EXERCISE PROMPT: Set the listing down again, exactly as it stands below.

___ INFORMATION PROVIDED ___

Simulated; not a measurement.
{"formula": "MgZn3Se4", "space_group": "P-43m", "property": "surface energy and band edges", "of": {"face": "(1 1 0)", "terminations": ["Zn2Se2, with MgZnSe2 at 2.03 Å beneath it as cut", "MgZnSe2, with Zn2Se2 at 2.03 Å beneath it as cut"]}, "method": {"name": "r²SCAN on a slab, with HSE06 for the band edges that are marked so", "program": "dft", "known_error": "In our tests on ten faces, ionisation energies were on average 0.4 eV off in HSE06 and 0.8 in r²SCAN, and up to 1.1 and 1.7 too low (MgO), and seven faces' affinities 0.3 and 0.4 eV off on average, and up to 0.9 and 1.2; the surface energy is untested."}, "notes": ["The cut breaks 6.4 Zn–Se (2.46 Å) and 2.1 Mg–Se (2.55 Å) bonds per nm², for the two new faces together.", "The slab's two sides differ, so its energy and stress are their means, and any pair of numbers is in the order of the terminations.", "The slab is bare and stoichiometric. A learned potential (PET-OMat) chose its cut and starting positions, from which r²SCAN relaxed it, with its middle held. A reconstruction may have been missed.", "The remaining notes are on the crystal's structure and ground state.", "The gap in r²SCAN is typically 20 to 30% too narrow, by our tests."], "values": {"mean_surface_energy_J_per_m2": 0.44, "ionisation_energy_eV": [6.25, 5.99], "electron_affinity_eV": [4.13, 3.86], "ionisation_energy_hse06_eV": [6.59, 6.34], "electron_affinity_hse06_eV": [3.95, 3.7], "mean_tensile_surface_stress_averaged_over_directions_N_per_m": 0.3, "outer_atoms_move_out_from_slab_middle_A": [{"Se": 0.16, "Zn": -0.5}, {"Zn": -0.5, "Mg": -0.41, "Se": 0.14}]}, "structure": {"cell": {"a": 5.738}, "sites": [["Mg", "1a", 0, 0, 0], ["Zn", "3c", 0, 0.5, 0.5], ["Se", "4e", 0.2562, 0.2562, 0.2562]], "relaxed_in": "r²SCAN", "starting_structure": "an ordered model of a disordered alloy, made by putting other elements into a structure from the Materials Project or the Crystallography Open Database and relaxing it with the learned potential PET-OMat", "slab": {"atoms": 40, "thickness_A": 20.3, "surface_cell": {"a": 5.74, "b": 8.11, "gamma": 90.0}}}, "ground_state": {"method": "r²SCAN", "program": "dft", "energy_above_hull_meV_per_atom": 14, "magnetic_order": "none"}, "run_times": {"this_property": ["The learned potential PET-OMat, first guess at the structure, which DFT may not use (8 atoms): 9 s on 4 vCPUs (AMD EPYC).", "The learned potential PET-OMat, screening and relaxations of candidate slabs, 4 runs (at most 128 atoms): from 31 s (1 face) to 2.2 min (9 faces) on 16 vCPUs, summing to 5.2 min.", "r²SCAN single point, 9 runs: from 27 s (40 atoms, 12 k-points, cell with vacuum) to 6.3 min (96 atoms, 21 k-points, cell with vacuum) on 16 vCPUs (AMD EPYC), summing to 24 min.", "r²SCAN single point, 10 runs: from 7 s (8 atoms, 72 k-points) to 82 s (8 atoms, 1,176 k-points) on 4 vCPUs (AMD EPYC), summing to 5.0 min.", "r²SCAN relaxation in a fixed cell, 4 runs (cell with vacuum): from 9 s (24 atoms, 9 k-points, 3 steps) to 21 s (40 atoms, 6 k-points, 4 steps) on 16 vCPUs (AMD EPYC), summing to 53 s.", "r²SCAN single point with band energies, 2 runs (cell with vacuum): 40 s (32 atoms, 16 k-points, bands at 20 k-points) and 61 s (40 atoms, 12 k-points, bands at 22 k-points) on 16 vCPUs (AMD EPYC).", "r²SCAN single point with band energies (8 atoms, 54 k-points, bands at 1 k-point): 6 s on 4 vCPUs (AMD EPYC).", "HSE06 single point (8 atoms, 54 k-points): 7 s on 16 vCPUs (AMD EPYC).", "HSE06 single point, 2 runs (24 atoms, cell with vacuum): 3.7 min (9 k-points) and 4.7 min (6 k-points) on 16 vCPUs (AMD EPYC).", "Together these used 11 vCPU-hours.", "These runs were for 5 cuts of its faces together."]}}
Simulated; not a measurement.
{"formula": "MgRuRh6", "space_group": "P4/mmm", "property": "Bader charges", "method": {"name": "r²SCAN, with Bader's analysis of the density", "program": "our DFT code", "known_error": "In our tests on over 100 crystals, our DFT code's and VASP's mean charges of an element differed by 0.01 e in the median, and by about 0.3 e at most, in perchlorates, where our DFT code's match a calculation with all the electrons."}, "notes": ["Sites are numbered by element in the order of the structure's list, and are given only where an element's atoms differ by 0.05 e or more.", "A Bader charge is not an oxidation state: in a salt it's usually smaller, and in an alloy it also counts how the atoms share the space.", "Our own script averages the atoms' charges, and gives any maximum of the density on a bond between two like atoms of a non-metal or metalloid to those atoms.", "Electrons between the atoms, as in an electride, count as an atom's unless the density has a maximum there."], "values": {"mean_charges_e": {"Mg": 1.61, "Ru": 0.27, "Rh": -0.31}, "charges_of_unlike_sites_e": {"Rh1": -0.59, "Rh2": -0.07, "Rh3": -0.31}, "mean_basin_volumes_Å3": {"Mg": 4.9, "Ru": 13.3, "Rh": 15.5}}, "structure": {"cell": {"a": 3.806, "c": 7.689}, "sites": [["Mg", "1a", 0, 0, 0], ["Ru", "1b", 0, 0, 0.5], ["Rh", "1c", 0.5, 0.5, 0], ["Rh", "1d", 0.5, 0.5, 0.5], ["Rh", "4i", 0, 0.5, 0.2584]], "relaxed_in": "r²SCAN", "starting_structure": "a calculated one from the Alexandria database"}, "ground_state": {"method": "r²SCAN", "program": "our DFT code", "energy_above_hull_meV_per_atom": 28, "magnetic_order": "none"}, "run_times": {"this_property": ["Our DFT code, r²SCAN single point with Bader charges (8 atoms, 810 k-points): 26 s on 4 vCPUs (AMD EPYC)."]}}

___

TASK ANSWER:
Simulated; not a measurement.
{"formula": "MgZn3Se4", "space_group": "P-43m", "property": "surface energy and band edges", "of": {"face": "(1 1 0)", "terminations": ["Zn2Se2, with MgZnSe2 at 2.03 Å beneath it as cut", "MgZnSe2, with Zn2Se2 at 2.03 Å beneath it as cut"]}, "method": {"name": "r²SCAN on a slab, with HSE06 for the band edges that are marked so", "program": "dft", "known_error": "In our tests on ten faces, ionisation energies were on average 0.4 eV off in HSE06 and 0.8 in r²SCAN, and up to 1.1 and 1.7 too low (MgO), and seven faces' affinities 0.3 and 0.4 eV off on average, and up to 0.9 and 1.2; the surface energy is untested."}, "notes": ["The cut breaks 6.4 Zn–Se (2.46 Å) and 2.1 Mg–Se (2.55 Å) bonds per nm², for the two new faces together.", "The slab's two sides differ, so its energy and stress are their means, and any pair of numbers is in the order of the terminations.", "The slab is bare and stoichiometric. A learned potential (PET-OMat) chose its cut and starting positions, from which r²SCAN relaxed it, with its middle held. A reconstruction may have been missed.", "The remaining notes are on the crystal's structure and ground state.", "The gap in r²SCAN is typically 20 to 30% too narrow, by our tests."], "values": {"mean_surface_energy_J_per_m2": 0.44, "ionisation_energy_eV": [6.25, 5.99], "electron_affinity_eV": [4.13, 3.86], "ionisation_energy_hse06_eV": [6.59, 6.34], "electron_affinity_hse06_eV": [3.95, 3.7], "mean_tensile_surface_stress_averaged_over_directions_N_per_m": 0.3, "outer_atoms_move_out_from_slab_middle_A": [{"Se": 0.16, "Zn": -0.5}, {"Zn": -0.5, "Mg": -0.41, "Se": 0.14}]}, "structure": {"cell": {"a": 5.738}, "sites": [["Mg", "1a", 0, 0, 0], ["Zn", "3c", 0, 0.5, 0.5], ["Se", "4e", 0.2562, 0.2562, 0.2562]], "relaxed_in": "r²SCAN", "starting_structure": "an ordered model of a disordered alloy, made by putting other elements into a structure from the Materials Project or the Crystallography Open Database and relaxing it with the learned potential PET-OMat", "slab": {"atoms": 40, "thickness_A": 20.3, "surface_cell": {"a": 5.74, "b": 8.11, "gamma": 90.0}}}, "ground_state": {"method": "r²SCAN", "program": "dft", "energy_above_hull_meV_per_atom": 14, "magnetic_order": "none"}, "run_times": {"this_property": ["The learned potential PET-OMat, first guess at the structure, which DFT may not use (8 atoms): 9 s on 4 vCPUs (AMD EPYC).", "The learned potential PET-OMat, screening and relaxations of candidate slabs, 4 runs (at most 128 atoms): from 31 s (1 face) to 2.2 min (9 faces) on 16 vCPUs, summing to 5.2 min.", "r²SCAN single point, 9 runs: from 27 s (40 atoms, 12 k-points, cell with vacuum) to 6.3 min (96 atoms, 21 k-points, cell with vacuum) on 16 vCPUs (AMD EPYC), summing to 24 min.", "r²SCAN single point, 10 runs: from 7 s (8 atoms, 72 k-points) to 82 s (8 atoms, 1,176 k-points) on 4 vCPUs (AMD EPYC), summing to 5.0 min.", "r²SCAN relaxation in a fixed cell, 4 runs (cell with vacuum): from 9 s (24 atoms, 9 k-points, 3 steps) to 21 s (40 atoms, 6 k-points, 4 steps) on 16 vCPUs (AMD EPYC), summing to 53 s.", "r²SCAN single point with band energies, 2 runs (cell with vacuum): 40 s (32 atoms, 16 k-points, bands at 20 k-points) and 61 s (40 atoms, 12 k-points, bands at 22 k-points) on 16 vCPUs (AMD EPYC).", "r²SCAN single point with band energies (8 atoms, 54 k-points, bands at 1 k-point): 6 s on 4 vCPUs (AMD EPYC).", "HSE06 single point (8 atoms, 54 k-points): 7 s on 16 vCPUs (AMD EPYC).", "HSE06 single point, 2 runs (24 atoms, cell with vacuum): 3.7 min (9 k-points) and 4.7 min (6 k-points) on 16 vCPUs (AMD EPYC).", "Together these used 11 vCPU-hours.", "These runs were for 5 cuts of its faces together."]}}
Simulated; not a measurement.
{"formula": "MgRuRh6", "space_group": "P4/mmm", "property": "Bader charges", "method": {"name": "r²SCAN, with Bader's analysis of the density", "program": "our DFT code", "known_error": "In our tests on over 100 crystals, our DFT code's and VASP's mean charges of an element differed by 0.01 e in the median, and by about 0.3 e at most, in perchlorates, where our DFT code's match a calculation with all the electrons."}, "notes": ["Sites are numbered by element in the order of the structure's list, and are given only where an element's atoms differ by 0.05 e or more.", "A Bader charge is not an oxidation state: in a salt it's usually smaller, and in an alloy it also counts how the atoms share the space.", "Our own script averages the atoms' charges, and gives any maximum of the density on a bond between two like atoms of a non-metal or metalloid to those atoms.", "Electrons between the atoms, as in an electride, count as an atom's unless the density has a maximum there."], "values": {"mean_charges_e": {"Mg": 1.61, "Ru": 0.27, "Rh": -0.31}, "charges_of_unlike_sites_e": {"Rh1": -0.59, "Rh2": -0.07, "Rh3": -0.31}, "mean_basin_volumes_Å3": {"Mg": 4.9, "Ru": 13.3, "Rh": 15.5}}, "structure": {"cell": {"a": 3.806, "c": 7.689}, "sites": [["Mg", "1a", 0, 0, 0], ["Ru", "1b", 0, 0, 0.5], ["Rh", "1c", 0.5, 0.5, 0], ["Rh", "1d", 0.5, 0.5, 0.5], ["Rh", "4i", 0, 0.5, 0.2584]], "relaxed_in": "r²SCAN", "starting_structure": "a calculated one from the Alexandria database"}, "ground_state": {"method": "r²SCAN", "program": "our DFT code", "energy_above_hull_meV_per_atom": 28, "magnetic_order": "none"}, "run_times": {"this_property": ["Our DFT code, r²SCAN single point with Bader charges (8 atoms, 810 k-points): 26 s on 4 vCPUs (AMD EPYC)."]}}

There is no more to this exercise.